Amid generic depictions of naked travellers and concerns from civil liberties and privacy advocates about new body scanners planned for the nation's airports, Khan appeared on news websites with a story to put anyone with a shred of modesty off flying.
The scanners will be part of a much wider network to closely examine passengers before they fly into the country, and as they arrive at border controls.
Khan gave an alarming description of his experience with the body scanners recently introduced at Britain's major airports, which show not only any non-metallic devices, objects and weapons on a person's body, but the most intimate regions as well.
Despite assurances that images would be destroyed immediately, Khan found female security officers lined up with uncensored copies of his scan.

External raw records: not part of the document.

1. tetragonal GeS$_2$ in P4$_2$/nmc, ε$_{biax}$ = -4.5% in the (001) plane: PBE+D3(BJ) a-axis length 3.326 Å, c 11.22 Å, ρ 3.657 g/cm³, mean nearest-neighbour (NN) spacing 2.215 Å, shortest S–X distance (X in the first shell) 2.215 Å, first-shell S bond distance (max.) 2.215 Å [measured: unstrained GeS2 (P42/nmc): a = 3.469, c = 10.975 Å (powder, Rietveld refinement); unstrained GeS2 (phase not stated): density = 3.01 g/cm³]
2. monoclinic HfZr$_2$N$_3$ in P2/m, ε$_{biax}$ = +0.75% in the (001) plane: PBE a-axis length 5.656 Å, lattice parameter b 3.257 Å, c 7.890 Å, ρ 9.207 g/cm³, mean nearest-neighbour (NN) spacing 2.280 Å, shortest N–X distance (X in the first shell) 2.261 Å
3. monoclinic HfZrO$_4$ in Pc, ε$_{biax}$ = -3% in the (001) plane: PBEsol a-axis length 4.876 Å, lattice parameter b 5.073 Å, c 5.157 Å, ρ 8.688 g/cm³, mean nearest-neighbour (NN) spacing 2.036 Å, shortest Hf–X distance (X in the first shell) 1.998 Å
4. orthorhombic W$_2$MoSi$_6$ in C222, ε$_{biax}$ = +0.5% in the (001) plane: PBEsol a-axis length 4.596 Å, lattice parameter b 7.970 Å, c 6.569 Å, ρ 8.725 g/cm³, mean nearest-neighbour (NN) spacing 2.552 Å, shortest W–X distance (X in the first shell) 2.568 Å
5. paraelectric LiNbO$_3$ in R$\bar{3}$c, ε$_{biax}$ = +3% in the (0001) plane: PBEsol a-axis length 5.335 Å, c 13.36 Å, ρ 4.473 g/cm³, mean nearest-neighbour (NN) spacing 2.007 Å, shortest Li–X distance (X in the first shell) 2.078 Å, first-shell Li bond distance (max.) 2.078 Å [measured: unstrained LiNbO3 (R-3c): a = 5.138, c = 13.499 Å (diffraction); unstrained LiNbO3 (trigonal, R3c): density = 4.64 g/cm³ (X-ray density)]
6. orthorhombic TiSi in Cmmm: PBEsol a-axis length 3.631 Å, lattice parameter b 4.106 Å, c 3.786 Å, ρ 4.470 g/cm³, mean nearest-neighbour (NN) spacing 2.623 Å, shortest Ti–X distance (X in the first shell) 2.623 Å [measured: TiSi (Pnma): density = 4.21 g/cm³ (X-ray)]
7. InBP2 in R3m, at 4.5 GPa: PBEsol a-axis length 3.536 Å, c 18.74 Å, ρ 4.604 g/cm³, mean nearest-neighbour (NN) spacing 2.092 Å, shortest B–X distance (X in the first shell) 1.918 Å, first-shell B bond distance (max.) 2.119 Å
8. monoclinic NbMoN$_2$ in Cm, ε$_{biax}$ = +2% in the (001) plane: PBEsol a-axis length 12.69 Å, lattice parameter b 2.936 Å, c 7.517 Å, ρ 8.616 g/cm³, mean nearest-neighbour (NN) spacing 2.181 Å, shortest Nb–X distance (X in the first shell) 2.171 Å
9. trigonal MnFeTe$_2$ in P$\bar{3}$m1: PBE a-axis length 4.144 Å, c 5.321 Å, ρ 7.679 g/cm³, mean nearest-neighbour (NN) spacing 2.666 Å, shortest Te–X distance (X in the first shell) 2.672 Å, first-shell Te bond distance (max.) 2.809 Å
10. rhombohedral EuCO$_3$ in R3m, P = 3 GPa: PBE a-axis length 5.106 Å, c 8.297 Å, ρ 5.638 g/cm³, mean nearest-neighbour (NN) spacing 1.544 Å, shortest C–X distance (X in the first shell) 1.298 Å, first-shell C bond distance (max.) 1.298 Å
11. rhombohedral Al$_2$PAs in R3m, P = 1 GPa: PBE a-axis length 3.954 Å, c 19.38 Å, ρ 3.034 g/cm³, mean nearest-neighbour (NN) spacing 2.400 Å
12. orthorhombic GeSi$_3$ in Fmm2, ε$_{biax}$ = +2% in the (100) plane: PBE a-axis length 3.882 Å, lattice parameter b 9.723 Å, c 9.841 Å, ρ 2.805 g/cm³, mean nearest-neighbour (NN) spacing 2.403 Å, shortest Ge–X distance (X in the first shell) 2.427 Å
13. orthorhombic Ga in Cmce, +0.8% [010] uniaxial strain: PBEsol a-axis length 4.489 Å, lattice parameter b 7.707 Å, c 4.506 Å, ρ 5.942 g/cm³, mean nearest-neighbour (NN) spacing 2.504 Å, shortest Ga–X distance (X in the first shell) 2.504 Å [measured: Ga (Cmce): a = 4.523, b = 7.661, c = 4.524 Å (diffraction, on the paper's own axes); unstrained Ga (Cmce): density = 5.93 g/cm³ (293 K)]
14. rhombohedral MgMn$_3$O$_7$ in R$\bar{3}$: PBE+U a-axis length 7.663 Å, c 14.75 Å
15. rhombohedral Cs$_4$TiGeCl$_{12}$ in R$\bar{3}$m, P = 2 GPa: PBE a-axis length 7.135 Å, c 34.92 Å, ρ 3.487 g/cm³, mean nearest-neighbour (NN) spacing 2.615 Å, shortest Cl–X distance (X in the first shell) 2.329 Å, first-shell Cl bond distance (max.) 2.355 Å
16. CrNbF6 in I4/mmm, +4.5% biaxial strain in the (001) plane: r²SCAN a-axis length 5.908 Å, c 8.390 Å, ρ 2.936 g/cm³, mean nearest-neighbour (NN) spacing 2.018 Å, shortest Nb–X distance (X in the first shell) 1.911 Å, first-shell Nb bond distance (max.) 2.077 Å [measured: unstrained CrNbF6 (I4/mmm): a = 5.54, c = 8.453 Å (293 K, diffraction)]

"I was a little scared," he said. "I came out of the scanner and then I saw these girls and they had these printouts "So I looked at them [and] thought maybe it's a form you're supposed to sign. You could see everything inside, and then I've autographed them for them."
Australia has not yet announced the technology it will adopt when it starts installing body scanners for international travellers next year as part of a A$200 million ($243 million) boost to aviation security over the next four years.

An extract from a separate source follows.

Within DFT-r2SCAN, Eu6Mg7H26 (C2/m) is found to have a per-atom electron population of the occupied Eu(5d) states of 1.5, an occupied Eu 5d band center relative to the valence band maximum of -4.70 eV, a per-atom electron population of the occupied Eu(4f) states of 6.9, an occupied Eu 4f band center relative to the valence band maximum of -0.24 eV, a per-atom electron population of the occupied H(1s) states of 1.4 and an occupied H 1s band center relative to the valence band maximum of -4.83 eV.

Within DFT-r2SCAN, Y6GeC2Se3 (C2/m) is found to have a per-atom electron population of the occupied Y(4d) states of 1.9, a per-atom electron population of the occupied Ge(4s) states of 1.3, a centroid of the occupied Ge 4s PDOS (EF = 0) of -7.92 eV, a per-atom electron population of the occupied Ge(4p) states of 3.2, a centroid of the occupied Ge 4p PDOS (EF = 0) of -1.33 eV and a per-atom electron population of the occupied C(2p) states of 3.4.

Within r2SCAN+U, CuMg₃₀TiO₃₂ (#123) is found to have a per-atom electron population of the occupied Cu(3d) states of 9.9, an occupied Cu 3d band center relative to the valence band maximum of -0.80 eV, a per-atom electron population of the occupied Ti(3d) states of 2.2, an occupied Ti 3d band center relative to the valence band maximum of -4.13 eV, a per-atom electron population of the occupied O(2p) states of 5.5 and an occupied O 2p band center relative to the valence band maximum of -5.32 eV.

Ni6GaB2 (Immm) was studied in DFT-r2SCAN, where its per-atom electron population of the occupied B(2p) states equals 2.7 and its centroid of the occupied B 2p PDOS (EF = 0) equals -5.43 eV.

Within r2SCAN+rVV10, CsHgSbTe3 (Cmc21) is found to have a per-atom electron population of the occupied Sb(5p) states of 2.7, a per-atom electron population of the occupied Te(5s) states of 1.9, an occupied Te 5s band center relative to the valence band maximum of -10.72 eV, a per-atom electron population of the occupied Te(5p) states of 4.6 and an occupied Te 5p band center relative to the valence band maximum of -1.97 eV.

But Transport Minister Anthony Albanese is already indicating the nation might opt for a less intrusive system, using a "stick figure" representation of travellers rather than the full exposure of the British scanners.
This uses a stylised outline to pinpoint the location of any illegal items hidden on a body.

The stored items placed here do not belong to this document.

Calculated properties

monoclinic BiSb5Se3Te6 in Cm | PBE+D3(BJ) | formation energy per atom -0.21 eV/atom
monoclinic WTaSe4 in C2/m, freestanding sheet, 1-layer | SevenNet-0 (machine-learned potential) (remark: doubtful: it includes the strain energy of another functional's geometry) | formation energy per atom -0.73 eV/atom
orthorhombic RuFe3 in Imm2 | DFT (PBEsol) | formation energy per atom 0.05 eV/atom
monoclinic ordered Hf0.5Ti0.5GeTe4 in Cm | optB88-vdW (remark: doubtful: it includes the strain energy of another functional's geometry) | formation energy per atom -0.42 eV/atom
cubic Sr6N2BiSb in Fm-3m | PBE+D3(BJ) (remark: doubtful: it includes the strain energy of another functional's geometry) | formation energy per atom -0.97 eV/atom
trigonal Sn3TiO8 in P3m1 | optB88-vdW (remark: doubtful: it includes the strain energy of another functional's geometry) | formation energy per atom -1.58 eV/atom
rhombohedral ordered Cs0.5Rb0.5O3Cl in R3m | DFT-LDA (remark: doubtful: it includes the strain energy of another functional's geometry) | formation energy per atom -1.05 eV/atom
orthorhombic W2NbO8 in Amm2 | DFT (PBEsol) (remark: doubtful: it includes the strain energy of another functional's geometry) | formation energy per atom -2.34 eV/atom
rhombohedral ordered Ga0.5Al0.5Sb0.5As0.5 in R3m | PET-OMat-S (machine-learned potential) | formation energy per atom -0.26 eV/atom
Mg3Ni20B6 in Fm-3m | DFT (PBEsol) | formation energy per atom -0.34 eV/atom
rhombohedral NiCo3Fe2O8 in R-3m | RPBE (remark: doubtful: it includes the strain energy of another functional's geometry) | formation energy per atom -0.93 eV/atom
monoclinic ordered Ge0.4Si0.6 in C2/m | MACE-MPA-0 (machine-learned potential) | formation energy per atom 0.02 eV/atom
trigonal CuNiCo in P3m1 | DFT (PBE) (remark: doubtful: it includes the strain energy of another functional's geometry) | formation energy per atom 0.08 eV/atom
β-molybdenum(IV) telluride | MACE-MPA-0 (machine-learned potential) (remark: doubtful: it includes the strain energy of another functional's geometry) | formation energy per atom -0.26 eV/atom [experiment: formation enthalpy = -0.2902 eV/atom (powder, 298.15 K, quoted from O'Hare and Hope)]
monoclinic MoTiGeSi3 in C2 | DFT (PBE) (remark: doubtful: it includes the strain energy of another functional's geometry) | formation energy per atom -0.38 eV/atom
monoclinic NiCoGeSi in P21/m | DFT (PBEsol) | formation energy per atom -0.48 eV/atom
rhombohedral WVCN in R3m | DFT (PBE) | formation energy per atom -0.34 eV/atom
monoclinic ordered LiGeTa0.25Nb0.75O5 in Pm | DFT (PBE) | formation energy per atom -2.28 eV/atom
rhombohedral AlInS3 in R3c | DFT (PBE) | formation energy per atom -0.76 eV/atom
triclinic In4AsPO10 in P1 | DFT (PBE) | formation energy per atom -1.59 eV/atom
orthorhombic TiV2Hf2N5 in Immm | DFT (PBE) (remark: doubtful: it includes the strain energy of another functional's geometry) | formation energy per atom -1.40 eV/atom
monoclinic HfIn3Sc3MgO12 in C2 | DFT-LDA (remark: doubtful: it includes the strain energy of another functional's geometry) | formation energy per atom -2.82 eV/atom
3R-NbSe2 in R3m | DFT-LDA | formation energy per atom -0.89 eV/atom
rhombohedral Sn3SiGe3C in R3m | PET-OMat-S (machine-learned potential) | formation energy per atom 0.33 eV/atom
trigonal GaIn2As3 in P3m1 | MACE-MPA-0 (machine-learned potential) | formation energy per atom -0.26 eV/atom
rhombohedral ordered Sc0.75Al0.25N in R-3m | DFT (PBEsol) | formation energy per atom -1.87 eV/atom
ordered Bi2Te0.5S2.5, freestanding sheet | PET-MAD-S 1.6+D3(BJ) (machine-learned potential) | formation energy per atom -0.36 eV/atom
orthorhombic ordered Sc0.4In0.2Al0.4N in Imm2 | DFT (PBEsol) | formation energy per atom -1.25 eV/atom
hexagonal molybdenum monophosphide | DFT (PBEsol) | formation energy per atom -0.77 eV/atom
monoclinic SnGe4Si4C3 in Cm | DFT (PBE) | formation energy per atom 0.39 eV/atom
orthorhombic ordered In0.5Ga0.5As0.75Sb0.25 in Amm2 | PET-OMAD-S (machine-learned potential) | formation energy per atom -0.18 eV/atom
3C-carborundum | PET-MAD-S 1.6 (machine-learned potential) | formation energy per atom -0.34 eV/atom [experiment: formation enthalpy = -65.3 kJ/mol (cubic, beta, 298.15 K)]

He has promised consultation with the federal privacy watchdog, the Privacy Commissioner, and to act on public doubts.
"The Government understands the privacy concerns some travellers may have with body-scanning technologies and will implement appropriate privacy and facilitation measures to mitigate these concerns," he said.
Civil rights advocates have warned that increasingly tough measures - added to a raft of harsh counter-terrorism laws - are allowing authorities to look more closely and harder at Australians than ever before.